While Michele was on line for the bathroom, I was standing nearby with my Kuma head by my feet. My neck was tired from holding it up for hours. We were far enough away for me to hear a janitor (who had only a moment ago clumsily tried to spark a conversation with our Mrs. Bruce Lee) say, “Damn, Bruce Lee is looking GOOD” to a confidant at a nearby concession stand.
I’m used to stuff like this, and so is Michele. I shrug it off, every time. But then he continued, leaning in closer to his friend,
“Ey, do me a favor. Take your phone, go near her and take some pictures of her if you can. Then send them to my phone.”
He then grabbed his little trash cart and preceded to finish his rounds, the covert assignment passed off to his friend who would have about ten minutes of visual access to Michele and a camera with HD quality and a silent shutter.
Of course, Kuma wasn’t OK with THAT.
I stepped around the concession stand and leaned toward the stocky, middle-aged janitor and said, “Hey, I don’t think you should do that.”
“Why not?” he replied, incredulously, as if I suggested that he shouldn’t do something absolutely fundamental to us all. Like breathe.
“Because, that’s my lady,” I replied calmly. In my mind I strangled him to death and I threw his body into the sun.
“SO?!” he replied defensively. “It’s just a picture. You can get in it to if you want to, c’mon, we’ll all take a picture together.”
“You weren’t planning on asking her. You were going to have your friend take the pictures of her secretly, and send them to your phone.”
After what could have escalated into a physical confrontation with a man who was both willing to take sneaky pictures of women and also fistfight during work hours – versus a guy in a giant bear head, no less – Michele, calm as a leaf on a summer day, separated us with a clever word or two, vanquished the offending brute with a flick of her hand wielding a pair of faux nunchaku, and kissed me on the cheek. She even thanked me for defending her honor, which is adorably old school. I’m in no way a man of machismo. I just imagine that every woman is someone’s daughter. It’s a simple idea, a platitude even: Would you want your daughter to be treated in any way you have treated a woman?
“I wish you could understand what my life is like.” She said later on. “Imagine if everywhere you went, everything you did – to go get coffee, pick up your laundry – there was someone there ready to find a way to fuck you. I couldn’t even come to this thing by myself. If you weren’t here, this would have been torment. And I would have went home eventually because it would have been crazy.”
That made me very sad. Michele spends a lot of her time planning her day around how to avoid the constant harassment she receives. She is a person with many interests and tremendous talents. The New York Comic Con is a place that houses many of our common interests. Comics, films, martial arts, video games, fashion, fun, free stuff, and best of all, a chance to share it with like-minded people.

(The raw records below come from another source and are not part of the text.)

First-principles data

DFT-PBEsol run on (110)-oriented Heusler MnNi₂Sn surface (Fm3̄m), 6.3 Å film finished: magnetic moment = 1.1 μ_B/atom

Simulation summary

compound	space group	functional	R at λ = 450 nm [%]	R at λ = 550 nm [%]	R at λ = 633 nm [%]	R at λ = 650 nm [%]
orthorhombic MgRh6Zn5	No. 71	DFT-r2SCAN	50	45	45	48
orthorhombic Ti2C	No. 62	DFT-r2SCAN	42	39	42	43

Computed values

## AgBr<sub>2</sub>GaI<sub>2</sub> (space group P1)
r2SCAN+rVV10 results
electron effective mass: 0.48 mₑ

## C<sub>28</sub>H<sub>20</sub>Cl<sub>6</sub>FeN<sub>4</sub> (space group P-1)
r2SCAN+rVV10 results
electron effective mass: 3.30 mₑ

## AgCrSe<sub>4</sub>Ti (space group Ima2)
r²SCAN results
electron effective mass: 0.96 mₑ

## Cl<sub>2</sub>Cs<sub>2</sub>F<sub>2</sub>Pd (space group Cmmm)
r2SCAN+rVV10 results
electron effective mass: 1.40 mₑ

From the awkward fanboys who skipped over the masterpiece of the Kuma head Michele made for a picture with Michele herself, to add to their collection of #sexycosplay submissions to IG and TUMBLR, to the washed up male celebrities in their booths trying to squeeze the last drips of their star power into a potion, to the guy who cleans up the carpeted floors of the Javits Center, it is clear that men have still not fully embraced the now seemingly overstated tenants of feminism. Some of its ideas have already become memes and jokes. Many of the fiercest fighters for women, and male sympathizers are scoffed at for being over dramatic, or even counterproductive.
Whenever I roll my eyes internally at extreme and, at times, obnoxious forms of hyper-aggressive feminism, I will remember what I heard through the Kuma head – and what I heard was that we still need that. We need a counterbalance to the pervasive misogyny that not only remains from the ancient days, but thrives in many modern communities—from my own cultural background all the way to the 2015 New York Comic Con.
We need it until it’s not a thing anymore. Every woman is someone’s daughter.
Be a gentleman. Be a gentleman. Be a GENTLE MAN. Remind yourself.